The response was directed at President Ma Ying-jeou (馬英九) after he said on Wednesday that he hoped cross-strait dialogue could extend beyond economic and trade issues, to encompass human rights and the rule of law.
“Human rights are the foundation of peace and people’s interests would not be protected before their human rights are protected,” said Honigmann Hong (洪財隆), director of the DPP’s China Affairs Department, in a press release.
Human rights protection should be the precondition of future cross-strait agreements and the beginning of exchanges between the civil societies of Taiwan and China, Hong said.
Otherwise, a cross-strait peace agreement, which Ma had previously hinted was one of his primary goals, would be nominal and meaningless, Hong said.
While the livelihoods of Chinese has improved after the nation’s economic rise, Beijing has not eased its oppression of human rights, evidenced by its relentless crackdown on Falun Gong followers, rights advocates, Tibetans and its tight control of the media, Hong said.
Beijing’s detention of Taiwanese Bruce Chung (鍾鼎邦) for 54 days last year was yet more evidence of China’s lack of respect of human rights, Hong said.
“Ma said human rights would be seen as the barometer to measure further cross-strait engagement. From what we’ve seen, the distance between Taiwan and China could not be farther,” Hong said.

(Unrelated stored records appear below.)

DFT results

crystal & space group & theory & result & experiment \\
\hline
CsCoCl$_3$·2H$_2$O & No. 54 & r²SCAN+U & m*$_{DOS}$ (electrons) 20 m_e; effective conduction band density of states (300 K) 2.2e+21 cm⁻³; energy offset of the next same-spin conduction band 0.00 eV; effective mass of a hole (m*$_h$) 6.1 m_e; hole DOS effective mass 7.0 m_e; effective valence band density of states (300 K) 4.6e+20 cm⁻³ & - \\
Cs2BH4 & P21/m & r²SCAN+rVV10 & average partial charge on cesium by Bader partitioning 0.59 e; average partial charge on boron by Bader partitioning 1.79 e; average partial charge on hydrogen by Bader partitioning -0.68 e & - \\
AuAgPdFe & No. 99 & HSE06 & theoretical energy gap 0.0 eV & - \\
langbeinite-type K$_2$Mn$_2$S$_3$O$_{12}$ & - & r²SCAN+U & ⟨V$_{Bader}$⟩(K) 20.5 Å³; ⟨V$_{Bader}$⟩(Mn) 10.0 Å³; ⟨V$_{Bader}$⟩(S) 3.5 Å³; ⟨V$_{Bader}$⟩(O) 15.8 Å³ & - \\
NiCaBN & No. 129 & r²SCAN & imaginary part of the dielectric constant due to interband transitions at 3 eV 8.2; imaginary part of the dielectric constant due to interband transitions at 5 eV 4.2 & - \\
Ga$_2$ZnS$_4$ & No. 111 & r²SCAN & modulus of rigidity (G) 34.9 GPa; Young's modulus (Y) 87.2 GPa; Poisson ratio (ν) 0.25; density ρ 3.81 g/cm^3; bulk modulus (K) 58.0 GPa; universal anisotropy index A^U 1.0 & Ga2ZnS4 (phase not stated): density = 3.8 g/cm³ (defect chalcopyrite structure uncertain) \\
PaK$_3$Ge$_2$Te$_6$ & No. 12 & r²SCAN + SOC & VB spin splitting 0.00 meV; k-linear spin-splitting coefficient of the valence band 0.00 eV Å; conduction-band spin splitting 0.00 meV; spin-splitting coefficient α$_{CB}$ 0.00 eV Å & - \\
Ba$_3$GeTe$_4$ & No. 31 & r²SCAN+rVV10 & first-neighbor distance r(Ge–Te) 2.76 angstrom; first-neighbor distance r(Ba–Te) 3.43 angstrom & - \\
SnPd$_5$Si & No. 123 & r²SCAN & E$_{form}$ -0.6 eV atom⁻¹ & - \\
Pt$_4$Rh$_2$W & No. 12 & r²SCAN & ⟨ε$_2$^inter⟩ (800–2500 nm) 84 & - \\
Zn$_3$AuCu$_2$ & No. 65 & r²SCAN & DOS(E$_F$) (with SOC) 0.25 per eV per atom & - \\
Na3Y(CO3)3 & Ama2 & r²SCAN & modulus of rigidity (G) 33.4 GPa; Young's modulus (Y) 86.7 GPa; Poisson ratio (ν) 0.30; density ρ 2.98 g/cm^3; bulk modulus (K) 68.7 GPa; universal anisotropy index A^U 0.49 & - \\
HfLi$_2$S$_3$ & No. 12 & HSE06 & theoretical lowest direct bandgap 2.65 eV; theoretical electronic band gap E$_g$ with SOC included 2.54 eV; theoretical spin-orbit-corrected direct band-gap energy 2.65 eV & - \\
Ir$_3$K$_2$O$_9$ & No. 197 & r²SCAN & DOS(E$_F$) (with SOC) 0.33 per eV per atom; cohesive energy with SOC 4.44 eV atom⁻¹ & - \\
YLi$_3$Br$_6$ & No. 15 & r²SCAN+rVV10 shifted to the HSE06 gap & long-wavelength index of refraction 1.85; optical permittivity ε$_{opt}$ 3.41; index of refraction n for 589 nm light 1.88; double refraction at long wavelengths 0.016; birefringence at a wavelength of 589 nm 0.017; Abbe value 33 & - \\
Al$_4$Co$_3$Ti$_8$ & No. 115 & r²SCAN & intraband plasma frequency 1.80 eV; Fermi velocity v$_F$ (rms) 1.73 ×10⁵ m/s; bulk resistivity × electron mean free path 29.1 ×10⁻¹⁶ Ω m²; min. plasma freq. 1.06 eV; largest principal plasma frequency 2.07 eV; resistivity–mean free path product along the best axis 22.4 ×10⁻¹⁶ Ω m² & - \\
DFT results

## alpha-Al₂O₃, vacancy–gallium defect pair (V(Al)–Ga(Al)), in the q = -3 charge state
DFT (r2SCAN) results
Bader charge of one Al atom 0.9 Å from the defect center: 2.52 e
Bader charge of one O atom 1.2 Å from the defect center: -1.60 e
Bader charge of one O atom 1.8 Å from the defect center: -1.68 e
Bader charge of one O atom 2.0 Å from the defect center: -1.68 e
Bader charge of one O atom 2.2 Å from the defect center: -1.68 e
Bader charge of one O atom 2.4 Å from the defect center: -1.68 e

W (110), bare, inhibitor layer of CF3COOH (bound by CF3COOH → C2OF3* + O* + ½ H2), lateral cell area 1.48 nm², 0.7 molecules per square nanometre by r²SCAN+rVV10 (remark: the first product reacted further) → electron work function 5.10 eV
RhSi in P2₁3, cubic, substrate-free layer, 0.54 nm thick, parallel to the (111) plane, 8-atomic-layer slab, asymmetrically terminated, top ending in Rh and truncated 0.81 Å above the next Si layer by RPBE on rescaled r²SCAN geometries (remark: this method missed its lab check on elements' work functions) → mean work function φ (upper and lower surfaces) 4.69 eV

Computed values

Calculations on interstitial Ti in HfZrO4 (P-1) (an ordered alloy) with HSE06 (remark: a lower state may be missing; a further charge may be stable; this method missed its lab check) yield a q_max (stable charge states) of 4 e and a lowest stable defect charge state of 0.00 e. Calculations on aluminum in an interstitial position in beta-Si3N4 (P63/m, No. 176) with r2SCAN with HSE06 band edges (remark: a lower state may be missing; a further charge may be stable) yield a q_max (stable charge states) of 3 e. Calculations on interstitial F in cubic Y2O3 (Ia-3) with r2SCAN with HSE06 band edges (remark: a lower state may be missing; the guest may have taken a host atom's site; a further charge may be stable) yield a q_max (stable charge states) of 1 e. With r2SCAN with HSE06 band edges, we obtain for scandium substituting for zinc in wurtzite ZnO (remark: a further charge may be stable; this method missed its lab check) a q_max (stable charge states) of 1 e and a lowest stable defect charge state of 0.00 e. Calculations on barium substituting for germanium in zinc blende GeSi (F-43m, No. 216) with HSE06 (remark: a further charge may be stable) yield a q_max (stable charge states) of 0.00 e. Calculations on beryllium substituting for aluminum in CuAu-ordered AlGaAs2 (ordered alloy) with HSE06 (remark: not checked against measurements) yield a q_max (stable charge states) of 0.00 e and a lowest stable defect charge state of -1 e. With DD-RSH-CAM, we obtain for zinc in an interstitial position in hexagonal GeO2 (remark: a further charge may be stable; a lower state may be missing; this method missed its lab check) a q_max (stable charge states) of 2 e and a lowest stable defect charge state of 0.00 e. Calculations on Hf on Mo's site in 3R-MoS2 (R3m) with HSE06 (remark: a further charge may be stable) yield a q_max (stable charge states) of 0.00 e and a lowest stable defect charge state of -2 e. Calculations on bismuth substituting for zinc in rhombohedral GaInZnO4 (R3m, No. 160) with DD-RSH-CAM (remark: a further charge may be stable) yield a q_max (stable charge states) of 3 e and a lowest stable defect charge state of 0.00 e. Calculations on barium substituting for aluminum in w-AlN with r2SCAN with HSE06 band edges (remark: a further charge may be stable; this method missed its lab check) yield a q_max (stable charge states) of 2 e and a lowest stable defect charge state of -1 e. Calculations on silicon in an interstitial position in orthorhombic GeAsSe (Pnna, No. 52) with DD-RSH-CAM (remark: a further charge may be stable; a charge may not be stable; a lower state may be missing; this method missed its lab check) yield a q_max (stable charge states) of 4 e. With DD-RSH-CAM, we obtain for Mo on Ga's site in zinc-blende GaP (F-43m) a q_max (stable charge states) of 1 e and a lowest stable defect charge state of -1 e. With HSE06, we obtain for C on Ge's site in cristobalite-like GeSe2 (I-42d) (remark: a further charge may be stable) a q_max (stable charge states) of 0.00 e. Calculations on Pd on Si's site in GeSi3 (P-4m2) (an ordered alloy, on the 1c site with 4 Si neighbours at a mean 2.36 Å) with DD-RSH-CAM (remark: this method missed its lab check) yield a q_max (stable charge states) of 1 e and a lowest stable defect charge state of -1 e. With r2SCAN with HSE06 band edges, we obtain for substitutional niobium in diamond (C) a q_max (stable charge states) of 1 e and a lowest stable defect charge state of -1 e. With r2SCAN+rVV10 with HSE06 band edges, we obtain for ruthenium substituting for arsenic in α-As2Te3 (C2/m, No. 12) (Wyckoff letter i, multiplicity 4, bonded to 6 Te, mean bond length 2.87 Å) (remark: a further charge may be stable; this method missed its lab check) a q_max (stable charge states) of 0.00 e and a lowest stable defect charge state of -1 e. Calculations on germanium substituting for arsenic in cubic AlIn3As4 (P-43m, No. 215) (ordered alloy) with HSE06 (remark: not checked against measurements) yield a q_max (stable charge states) of 0.00 e and a lowest stable defect charge state of -1 e. With r2SCAN with HSE06 band edges, we obtain for yttrium substituting for boron in monoclinic Al7BN8 (Cm, No. 8) (ordered alloy) (remark: a further charge may be stable) a q_max (stable charge states) of 1 e. With DD-RSH-CAM, we obtain for hydrogen in an interstitial position in Aurivillius-phase Ta2Bi2SrO9 (Cmc21, No. 36) (remark: a lower state may be missing; this method missed its lab check) a q_max (stable charge states) of 1 e and a lowest stable defect charge state of -1 e. Calculations on hydrogen substituting for nitrogen in monoclinic Al3YN4 (Cm, No. 8) (ordered alloy, substitution at a 2a site surrounded by 2 aluminum and 2 yttrium atoms, on average 1.99 Å away) with HSE06 yield a q_max (stable charge states) of 2 e and a lowest stable defect charge state of 0.00 e. With DD-RSH-CAM, we obtain for ruthenium substituting for boron in cubic BAs (F-43m, No. 216) a q_max (stable charge states) of 1 e and a lowest stable defect charge state of -1 e. With DD-RSH-CAM, we obtain for Fe on Mg's site in rutile MgF2 (P42/mnm) (remark: a further charge may be stable; the carriers may be the host's own; a charge may not be stable; this method missed its lab check) a q_max (stable charge states) of 3 e. Calculations on gallium substituting for carbon in 3C-SiC with DD-RSH-CAM (remark: a charge may not be stable; this method missed its lab check) yield a q_max (stable charge states) of 3 e. Calculations on iron substituting for zirconium in monoclinic ZrO2 with r2SCAN with HSE06 band edges (remark: a further charge may be stable; this method missed its lab check) yield a q_max (stable charge states) of 2 e and a lowest stable defect charge state of -2 e.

There are many human rights-related areas the Ma administration could work on immediately, such as the inclusion of the right to appeal and safeguard mechanisms in bilateral negotiations, the establishment of an official bilateral human rights dialogue platform, a human rights watch mechanism, as well as legislation in the form of a refugee act (難民法) and a political asylum law (政治庇護法), Hong said.